Now Mozilla release “oxidized” Firefox (it means they are implementing more and more code written in Rust (rust… oxide… it's not my idea, it's semi-official)) and rebuild all its infrastructure with some trade offs. The biggest one is the end of all the ancients addon's API and the adoption of a new one : webextension. It's a big loss but it's for better stability and security. Many users felt betrayed and choose to change their browser (mainly to adopt browsers with the same new addons api than firefox (ironic)), me included. But finally the ultimate drama of 2017 is elsewhere.
Mozilla pushed to all Firefoxes a small unactivated addon. But if you accidentally go to about:config and change the right setting, to the right value, you could have activated this addon which adds headers and other references to Mr Robot. Such a drama !
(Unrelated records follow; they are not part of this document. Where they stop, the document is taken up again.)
Relaxed structures: SrMnIrP2

In SrMnIrP2, every Ir atom was replaced by Co, Cu, Ru or Rh. Each began in the structure of SrMnIrP2, and the atoms and the lattice relaxed within its symmetry.

SrMnIrP2 (I-4m2), relaxed in PBEsol:
{"group": "I-4m2", "cell": {"a": 3.931, "c": 11.138}, "sites": [["Ir", "2c", 0, 0.5, 0.25], ["Mn", "2d", 0, 0.5, 0.75], ["P", "4e", 0, 0, 0.3533], ["Sr", "2a", 0, 0, 0]]}

SrMnIrP2 (I-4m2), relaxed in r2SCAN:
{"group": "I-4m2", "cell": {"a": 3.944, "c": 11.459}, "sites": [["Ir", "2c", 0, 0.5, 0.25], ["Mn", "2d", 0, 0.5, 0.75], ["P", "4e", 0, 0, 0.35], ["Sr", "2a", 0, 0, 0]]}

SrMnIrP2 (I-4m2), relaxed in HSE06:
{"group": "I-4m2", "cell": {"a": 3.962, "c": 11.204}, "sites": [["Ir", "2c", 0, 0.5, 0.25], ["Mn", "2d", 0, 0.5, 0.75], ["P", "4e", 0, 0, 0.3479], ["Sr", "2a", 0, 0, 0]]}

SrMnCoP2 (I-4m2), relaxed in r2SCAN:
{"group": "I-4m2", "cell": {"a": 3.792, "c": 11.495}, "sites": [["Co", "2c", 0, 0.5, 0.25], ["Mn", "2d", 0, 0.5, 0.75], ["P", "4e", 0, 0, 0.3457], ["Sr", "2a", 0, 0, 0]]}

SrMnCoP2 (I-4m2), relaxed in HSE06:
{"group": "I-4m2", "cell": {"a": 3.806, "c": 11.168}, "sites": [["Co", "2c", 0, 0.5, 0.25], ["Mn", "2d", 0, 0.5, 0.75], ["P", "4e", 0, 0, 0.3433], ["Sr", "2a", 0, 0, 0]]}

SrMnCuP2 (I-4m2), spin-polarized, not the ground state, relaxed in r2SCAN (doubtful):
{"group": "I-4m2", "cell": {"a": 3.94, "c": 12.102}, "sites": [["Cu", "2c", 0, 0.5, 0.25], ["Mn", "2d", 0, 0.5, 0.75], ["P", "4e", 0, 0, 0.3604], ["Sr", "2a", 0, 0, 0]]}

SrMnCuP2 (I-4m2), spin-polarized, not the ground state, relaxed in HSE06 (doubtful):
{"group": "I-4m2", "cell": {"a": 4.001, "c": 11.902}, "sites": [["Cu", "2c", 0, 0.5, 0.25], ["Mn", "2d", 0, 0.5, 0.75], ["P", "4e", 0, 0, 0.3646], ["Sr", "2a", 0, 0, 0]]}

SrMnRuP2 (I-4m2), spin-polarized, not the ground state, relaxed in r2SCAN (doubtful):
{"group": "I-4m2", "cell": {"a": 3.87, "c": 12.214}, "sites": [["Mn", "2d", 0, 0.5, 0.75], ["P", "4e", 0, 0, 0.3575], ["Ru", "2c", 0, 0.5, 0.25], ["Sr", "2a", 0, 0, 0]]}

Seriously, if you are panicking because an unwanted addon has been auto installed but not activated without your consent you should stand back a little. You just have a self-updating browser (in most cases), which can add code you (probably) can't see (whereas you can see a new installed addon), which add code you can't remove (whereas you can remove an addon) and which is limited (whereas actual code can access your filesystem, network and hardware).
Moreover, if your reaction is to adopt a closed-source browser (most other browsers), you expose yourself to the exact same thing but without all the advantages from an addon (security, restricted access, removability, discoverability) and you can add all the bad stuff that comes with closed-sources software…
I reckon Mozilla's attitude is pretty bad. No communication at all, it looks like an ad and/or hacking attempt. But it's far from all the closed-source problems.
Mozilla started communicating about it in its knowledge pase.